Politics and food have been intertwined for decades. Despite food being a universal need, the target demographics for plant-based diets are almost always directed towards women.
Try to think of the last time you watched a yogurt commercial directed at men– you probably can’t!
Contrary to common belief, plant-based diets and lifestyles are not just for women. Nor are they just a fad to “get skinny.”
According to the CDC, less than 1 in 10 adults receive proper amounts of fruits and vegetables per day. Despite the clear overlap of plant-based eating and health, it is not the norm.
Much of this disparity is due systematic issues regarding global multi-billion dollar animal agriculture industries and subsidies on animal products.
Political polarization regarding environmentalism and capitalization of gendered products also play influential roles on society as a whole.
Americans especially, do not have consistent access to whole foods for these reasons.
Comparing the culture surrounding food in the USA versus countries with low-obesity rates show stark differences.
Notably, Japan, with an obesity rate of 4.3%, has higher access to healthier foods at convenience such as miso soup, seaweed, flame roasted fish, fermented vegetables, whole grain rice and unsweetened tea.
The U.S.A. on the other hand, with an obesity rate of 36.2%, contains a food scape filled with fried foods, fast-foods, and sugar-filled drinks like soda and juice.
Eating a diet of high quality, plant-based foods should be accessible, yet it isn’t. Americans are used to the normalcy of unhealthy, meat-heavy diets. Something which is only natural if that is how we were raised to be.

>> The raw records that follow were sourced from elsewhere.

Computed values

Q: What does r²SCAN+rVV10 give for NiPtBi6 (space group C2/m)?
A: The ρλ along the worst axis is 23.6 ×10⁻¹⁶ Ω m².

Task: estimate the r²SCAN+rVV10 result for BaCa3Se4 (space group P63/mmc).
Answer: energy separation ΔE to the next valence band 0.11 eV

Q: What does r²SCAN+U give for monoclinic Fe1 La2 O6 Pd1 (space group C2/m, No. 12)?
A: The energy above the ground-state hull is 51 meV/atom and the crystal density is 7.03 g/cc.

Q: What does r²SCAN+rVV10 give for CsHF (space group I4/mmm)?
A: The electron effective mass m* is 0.80 m0.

Computed values

* Cl2InTe2Y, 2D form, biaxial strain ε_∥ = +1.2%: revPBE directionally averaged hole effective mass (harmonic mean) 0.762 m0
* monoclinic Ga2N4ScY (space group Cm): DFT-r2SCAN (remark: doubtful) directionally averaged hole effective mass (harmonic mean) 0.571 m0
* monoclinic Ga2InO6Sc (space group Cm): DFT-PBE (remark: doubtful) directionally averaged hole effective mass (harmonic mean) 3.944 m0
* double perovskite Ca2O6SiTi, (001) plane strained biaxially by +1.5%: DFT-PBE (remark: doubtful) directionally averaged hole effective mass (harmonic mean) 1.073 m0
* RuO4 (space group C2/c), -0.75% biaxial strain in the (100) plane: DFT (LDA) directionally averaged hole effective mass (harmonic mean) 1.736 m0, strain energy E_s 0.256 meV/atom, avg. in-plane stress (+ = tension) -0.445 GPa
* tetragonal O6SnSr2Ti (space group P4/m): PW91 directionally averaged hole effective mass (harmonic mean) 1.148 m0
* tetragonal Al3As2Sb (space group I-4m2), +0.75% [001] uniaxial strain: r²SCAN+D3(BJ) directionally averaged hole effective mass (harmonic mean) 0.240 m0
* cubic AuCl6Na2Y (space group Fm-3m), external pressure of 2 GPa: GLLB-SC directionally averaged hole effective mass (harmonic mean) 0.793 m0
* orthorhombic Ge2SSe (space group Pmn2_1), (010) plane strained biaxially by +3%: rev-vdW-DF2 (remark: doubtful) directionally averaged hole effective mass (harmonic mean) 0.760 m0
* KLaSn2O6 (space group I-42m), -2.25% biaxial strain in the (001) plane, other dimensions held: PBEsol+D3 directionally averaged hole effective mass (harmonic mean) 1.320 m0, strain energy E_s 14.92 meV/atom, avg. in-plane stress (+ = tension) -8.394 GPa
* Bi5SbTe9, 2D form, biaxial strain ε_∥ = -0.5%: PBEsol+D3(BJ) directionally averaged hole effective mass (harmonic mean) 1.533 m0
* BiS3Sb, 2D form: TPSS (remark: doubtful) directionally averaged hole effective mass (harmonic mean) 1.346 m0
* zinc-blende AlP (space group F-43m), +1.6% equibiaxial strain in (001), other strain components zero: PBE+D3(BJ) directionally averaged hole effective mass (harmonic mean) 0.409 m0, strain energy E_s 6.297 meV/atom, avg. in-plane stress (+ = tension) 2.988 GPa
* rhombohedral NiO (space group R-3m): PBEsol+U (remark: doubtful) directionally averaged hole effective mass (harmonic mean) 0.908 m0; vs lab value: NiO (rocksalt, Fm-3m): hole mass = 6 m_e
* trigonal LaO3Y (space group P3m1), (10-10) plane strained biaxially by +4.5%: DFT-r2SCAN (remark: doubtful) directionally averaged hole effective mass (harmonic mean) 1.959 m0
* cubic Cl6K2Sn (space group Fm-3m), -1.2% [110] uniaxial strain: DFT-r2SCAN (remark: doubtful) directionally averaged hole effective mass (harmonic mean) 1.167 m0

DFT results

formula & space group & system & method & remark & net magnetic moment [μB/atom] & lab value \\
\hline
Ti$_4$MoCAs$_4$ & No. 156 & - & GGA-PBEsol & - & 0.1 & - \\
CoFe & No. 187 & under biaxial strain of -0.5% in the (0001) plane & WC & - & 2.0 & unstrained CoFe (CuZn type, Pm-3m): saturation moment per atom 2.35 μB (0 K, ordered state) \\
CuMnO$_2$ & No. 2 & - & GGA-PBEsol & - & 0.0 & - \\
IrCo$_5$ & No. 38 & under 1.5 GPa pressure & GGA-PBEsol & - & 1.4 & - \\
MgFe$_2$O$_4$ & No. 141 & -1.6% uniaxial strain parallel to [100] & HSE & - & 0.0 & unstrained MgFe2O4 (spinel, Fd-3m): saturation moment per atom 0.157 μB (0 K) \\
FePdNiPt & No. 123 & - & GGA-PBEsol & - & 1.1 & - \\
Mn2As & P-62m & on the lattice of Mn2P & optB86b-vdW & - & 1.2 & - \\
TiVO$_4$ & No. 65 & +1% uniaxial strain parallel to [001] & r²SCAN & - & 0.2 & - \\
Sr$_3$CdIrO$_6$ & No. 167 & - & GGA-PBE & - & 0.1 & - \\
Ba$_2$HgCoO$_4$ & No. 123 & - & optB88-vdW & - & 0.2 & - \\
MnGeS2 & Pmmm & - & rSCAN & - & 0.0 & - \\
Fe3NiB4 & Cm & +1% uniaxial strain along [100] & GGA-PBE & - & 0.2 & - \\
CrTaC$_2$ & No. 166 & - & rSCAN & - & 0.6 & - \\
GeMoTe$_3$ & - & atomically thin sheet & GGA-PBE & not the ground state; doubtful: a missing or small moment may come from starting with too little spin, or none & 0.0 & - \\
La2ZnVO6 & R-3 & - & r²SCAN & - & 0.1 & - \\
Ag$_3$CdNiSe$_4$ & No. 215 & +0.5% uniaxial strain parallel to [001] & GGA-PBE & - & 0.1 & - \\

We ran r²SCAN shifted to the HSE06 gap on CdLa$_{2}$O$_{4}$ [C2/m] and found that its onset of direct absorption at 1 per μm is 4.01 eV, its calculated onset above band gap is 0.27 eV, its onset of direct absorption at 10 per μm is 5.19 eV, its direct absorption at 589 nm is 0.00 per μm and its efficiency of an ideal solar cell 0.5 μm thick by direct absorption is 0.2 %.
Computed values

The neutral Ga_In defect (site 3 of 3) in ordered In0.625Ga0.375As (space group P3m1) (32-atom cell) was studied in HSE06, where its calculated largest gap near EF equals 0.459 eV and its calculated gap between the highest occupied and lowest unoccupied levels equals 0.459 eV.

TiRhAs (space group F-43m) was studied in HSE06, where its G_Hill equals 65.82 GPa, its Hill Young's modulus EH equals 176.1 GPa, its stiffness matrix element C11 equals 242.1 GPa, its stiffness matrix element C12 equals 149.9 GPa, its stiffness matrix element C44 equals 83.57 GPa and its Poisson's ratio (Voigt–Reuss–Hill average) equals 0.338.

ScSbSeTe2 (space group C2/m) was studied in HSE06+D3, where its me* equals 0.50 m_0.

Within PBEsol, a (001)-oriented surface of SrIn2Bi (space group Pmmn) (15.2 Å film) is found to have a calculated band-gap energy of 0.00 eV.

Simulation summary

DFT-LDA run on Si3GeSn2 in I-4m2, at 3 GPa finished: calculated direct gap E_g,dir = 0.343 eV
compound & case & functional & remark & result \\
\hline
α-cristobalite SiO2(101) with 4.9 single silanols per nm² & reaction O-H* + SiMe3Cl → O-SiMe2Cl* + CH4 (first ligand exchange), 1.63 nm² cell & transition-state theory on HSE06-D3(BJ)//r2SCAN+rVV10 & r2SCAN+rVV10 missed its lab check on barriers; a lower path may exist; other bonds change too & log10(rate/s⁻¹) per free site from the gas at 1 Torr, 100 °C -17.2; log10(rate/s⁻¹) per free site from the gas at 1 Torr, 200 °C -13.5; log10(rate/s⁻¹) per free site from the gas at 1 Torr, 300 °C -11.1; log10(rate/s⁻¹) per free site from the gas at 1 Torr, 400 °C -9.3; base-10 logarithm of the rate constant (s⁻¹) at 100 °C, with the adsorbed state as the initial state -13.1; base-10 logarithm of the rate constant (s⁻¹) at 200 °C, with the adsorbed state as the initial state -7.8 \\
otherwise H-covered Si(110) & reaction Si2H6(g) → SiH3* + SiH3* (dissociative adsorption) at two top atoms that surface each other across a trough (bare Si and bare Si), 1.25 nm² cell & transition-state theory on RPBE//r2SCAN+rVV10 & r2SCAN+rVV10 missed its lab check on barriers; a barrierless path may exist & log10(rate/s⁻¹) per free site from the gas at 1 Torr, 400 °C -5.1; log10(rate/s⁻¹) per free site from the gas at 1 Torr, 600 °C -3.3; log10(rate/s⁻¹) per free site from the gas at 1 Torr, 800 °C -2.1; log10(rate/s⁻¹) per free site from the gas at 1 Torr, 1000 °C -1.3 \\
{"compound": "Al", "space_group": "Fm-3m", "system": "F-F pair (F off-centre on a vacant Al site), 108-site supercell", "method": "PBEsol on rescaled r2SCAN geometries", "remark": "not checked against measurements; takes r2SCAN's k-mesh correction, which is too large for this functional; may include binding to the vacancy beside F; the two sharing one site, which wasn't tried, may be lower; the interaction reaches far, so further shells and periodic images may matter; only an order of magnitude, with no vibrational entropy", "log10 of the equilibrium pairing constant (the pairs' concentration over the product of the lone atoms', all per host atom, in dilute solution at 100 °C)": 11.8, "log10 of the equilibrium pairing constant (the pairs' concentration over the product of the lone atoms', all per host atom, in dilute solution at 400 °C)": 6.1}
{"compound": "Cu", "space_group": "Fm-3m", "system": "O-S pair (interstitial O and S on Cu's site), 108-site supercell", "method": "DFT (r2SCAN)", "remark": "not checked against measurements; only an order of magnitude, with no vibrational entropy", "log10 of the equilibrium pairing constant (the pairs' concentration over the product of the lone atoms', all per host atom, in dilute solution at 100 °C)": 4.4, "log10 of the equilibrium pairing constant (the pairs' concentration over the product of the lone atoms', all per host atom, in dilute solution at 400 °C)": 3.0}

According to PBEsol on HSE06 geometries, a C-on-O substitution (CO) in ZnO (charge +1, spin 3/2, about C3v symmetry, nucleus: Zn with 3 O at 1.93 Å and 1 C at 2.17 Å, 2.17 Å from the atom with the most spin) (remark: this charge is never the stable one) has a quadrupole coupling eQVzz/h of ⁶⁷Zn of 33.4 MHz and a net spin on the atom (in its Voronoi cell) of 0.119 electrons.

At the r2SCAN on HSE06 geometries level, a pair made of a substitutional In atom and a substitutional Zn atom (InSi–ZnSi) in Si (charge 0, spin 1/2, about Cs symmetry, nucleus: Zn with 3 Si at 2.32 to 2.38 Å and 1 In at 2.89 Å, part of the defect, 2.38 Å from the atom with the most spin) (remark: the cell is far too small for this state) shows a quadrupole coupling eQVzz/h of ⁶⁷Zn of 59.6 MHz and a net spin on the atom (in its Voronoi cell) of 0.064 electrons.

DFT results

According to DFT (PBE), Cs₂Pt₃Pb₅ (space group R-3m, no. 166) has a cell volume per atom of 41.2 Å³ per atom.
According to rev-vdW-DF2, SnGeS₂ (space group P2/m, no. 10) has a cell volume per atom of 23.1 Å³ per atom.
At the DFT (r2SCAN) level, beta-bismuth triborate (space group P2₁/c, no. 14) (without spin polarization) shows a cell volume per atom of 10.8 Å³ per atom. Measurements on BiB3O6 (C2) find a volume of 11.13 Å³/atom (diffraction).
According to DFT (r2SCAN), CoRh₃Ir₂P₃ (space group P4/nmm, no. 129) has a cell volume per atom of 13.6 Å³ per atom.
According to r2SCAN+rVV10, LaThRu₂ (space group Pm-3m, no. 221) has a cell volume per atom of 22.2 Å³ per atom.
According to DFT (r2SCAN), Pt₃B (space group P-31m, no. 162) has a cell volume per atom of 13.6 Å³ per atom.
At the r2SCAN+rVV10 level, Nb₂CS₂ (space group P3m1, no. 156) shows a cell volume per atom of 15.9 Å³ per atom. When Nb2CS2 (P-3m1) is measured, the volume is 15.82 Å³/atom (diffraction).
At the r2SCAN+rVV10 level, CdZnSeS (space group P3m1, no. 156) shows a cell volume per atom of 23.7 Å³ per atom.
According to DFT (PBE), CsOs₂P₂ (space group I4/mmm, no. 139) has a cell volume per atom of 23.2 Å³ per atom.
According to r2SCAN+rVV10, Cs₃C₈ (space group R-3m, no. 166) has a cell volume per atom of 29.8 Å³ per atom.
According to r2SCAN+rVV10, Zr₂TlP (space group R-3m, no. 166) has a cell volume per atom of 21.3 Å³ per atom.
At the DFT (PBE) level, 1T-niobium disulfide shows a cell volume per atom of 21.7 Å³ per atom.
According to DFT (r2SCAN), MgHfIr₂Sb₂ (space group P-4m2, no. 115) has a cell volume per atom of 20.7 Å³ per atom.
According to DFT (r2SCAN), DyFeNiSi₂ (space group I-4m2, no. 119) has a cell volume per atom of 15.0 Å³ per atom.
According to DFT (r2SCAN), Pb₉Te₁₀ (space group R-3m, no. 166) has a cell volume per atom of 35.0 Å³ per atom.
According to DFT (r2SCAN), CeNiSi₂ (space group Cmcm, no. 63) has a cell volume per atom of 16.9 Å³ per atom.
At the DFT (r2SCAN) level, NaBaH₃ (space group Pnma, no. 62) shows a cell volume per atom of 16.2 Å³ per atom.
According to r2SCAN+rVV10, Rb₂SnCl₄ (space group Fmm2, no. 42) has a cell volume per atom of 35.1 Å³ per atom.
According to DFT (r2SCAN), Ti₃Ta₂Al₃ (space group P6₃/mcm, no. 193) has a cell volume per atom of 17.3 Å³ per atom.
According to DFT (r2SCAN), Ca3InP3 (space group Pnma) has a cell volume per atom of 24.1 Å³ per atom.
At the DFT (PBE) level, Ba₂Rh (space group Fm-3m, no. 225) shows a cell volume per atom of 36.1 Å³ per atom.
At the DFT (r2SCAN) level, Yb₂Pd₂Cd (space group P4/mbm, no. 127) shows a cell volume per atom of 21.7 Å³ per atom.
According to DFT (r2SCAN), CsAlSiO₄ (space group P31c, no. 159) has a cell volume per atom of 16.2 Å³ per atom. In experiments on CsAlSiO4 (Pna21), the volume is 16.22 Å³/atom (diffraction).
At the DFT (r2SCAN) level, RaPdP (space group P2₁3, no. 198) shows a cell volume per atom of 25.1 Å³ per atom.
At the DFT (r2SCAN) level, Na₃AsOS₃ (space group R3m, no. 160) shows a cell volume per atom of 20.1 Å³ per atom.
At the DFT (r2SCAN) level, BaLa2CdO5 (space group I4/mcm) shows a cell volume per atom of 16.4 Å³ per atom.
At the r2SCAN+rVV10 level, CaThPt₃ (space group Cmmm, no. 65) shows a cell volume per atom of 21.3 Å³ per atom.
At the DFT (r2SCAN) level, CaLa (space group P4/mmm, no. 123) shows a cell volume per atom of 40.2 Å³ per atom.
According to r2SCAN+rVV10, MgInAlO4 (space group Imma) has a cell volume per atom of 11.1 Å³ per atom.
According to optB86b-vdW, TiTeSe (space group P3m1, no. 156) has a cell volume per atom of 24.7 Å³ per atom.
According to DFT (r2SCAN), Ni₄As₅ (space group P-6m2, no. 187) has a cell volume per atom of 15.3 Å³ per atom.
At the HSE06+D3 level, GaAlS₃ (space group R-3m, no. 166) shows a cell volume per atom of 19.1 Å³ per atom.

Computed values

According to MACE-MPA-0 (machine-learned potential), Pd3AgCuIn in No. 156 has a lowest optical phonon frequency at Γ (imaginary shown as negative) of 73.59 1/cm.
According to SevenNet-l3i5 (machine-learned potential), NaBiZr2O6 in No. 123 has a lowest optical phonon frequency at Γ (imaginary shown as negative) of -178.0 1/cm.
According to MACE-MPA-0 (machine-learned potential), V4Ni4GaSi3 in P-43m has a lowest optical phonon frequency at Γ (imaginary shown as negative) of 128.1 1/cm.
At the r2SCAN+D4 level, beta-H2CdO2 shows a lowest optical phonon frequency at Γ (imaginary shown as negative) of 250.2 1/cm.
At the DFT-LDA level, SrScGeH in P-6m2 shows a lowest optical phonon frequency at Γ (imaginary shown as negative) of 102.7 1/cm.
According to r2SCAN meta-GGA, CdZnPbO4 in Pmma has a lowest optical phonon frequency at Γ (imaginary shown as negative) of 49.59 1/cm.
According to MACE-MPA-0 (machine-learned potential), YCuNi4 in Cmmm has a lowest optical phonon frequency at Γ (imaginary shown as negative) of 88.64 1/cm.
According to SevenNet-l3i5 (machine-learned potential), Mn2CoNi in No. 10 has a lowest optical phonon frequency at Γ (imaginary shown as negative) of 101.6 1/cm.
{"formula": "SrCaRu2O6", "sg": "Amm2", "case": "under uniaxial strain of +0.8% in the [001] direction", "xc": "MACE-MPA-0 (machine-learned potential)", "volume [Å³ per atom]": 12.1}
{"formula": "InAlO3", "sg": "R3c", "case": "(11-20)-plane biaxial strain: -0.5%", "xc": "MACE-MPA-0+D3(BJ) (machine-learned potential)", "volume [Å³ per atom]": 10.3}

| Crystal | Symmetry | Theory | Volume [Å³ per atom] |
|---|---|---|---|
| CuMn3O16P4 | Pm, no. 6 | PBE+U | 13 |
| Mg3ZnO4 | P4/mmm | SevenNet-l3i5+D3(BJ) (machine-learned potential) | 9 |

Additionally, plant-based eating can be religious, economic, related to availability or simply a preference. It would be wrong to not recognize the plurality of this subject and its many moving parts.
That said: Try to consider plant based diets and/or veganism with open arms. This movement is for your health, social justice, anti-animal cruelty and pro-environment. Surely, one of these problems resonates with you.
I urge you to open your minds and challenge how you have been raised to perceive food. I urge you to live life in the most morally consistent way that you can.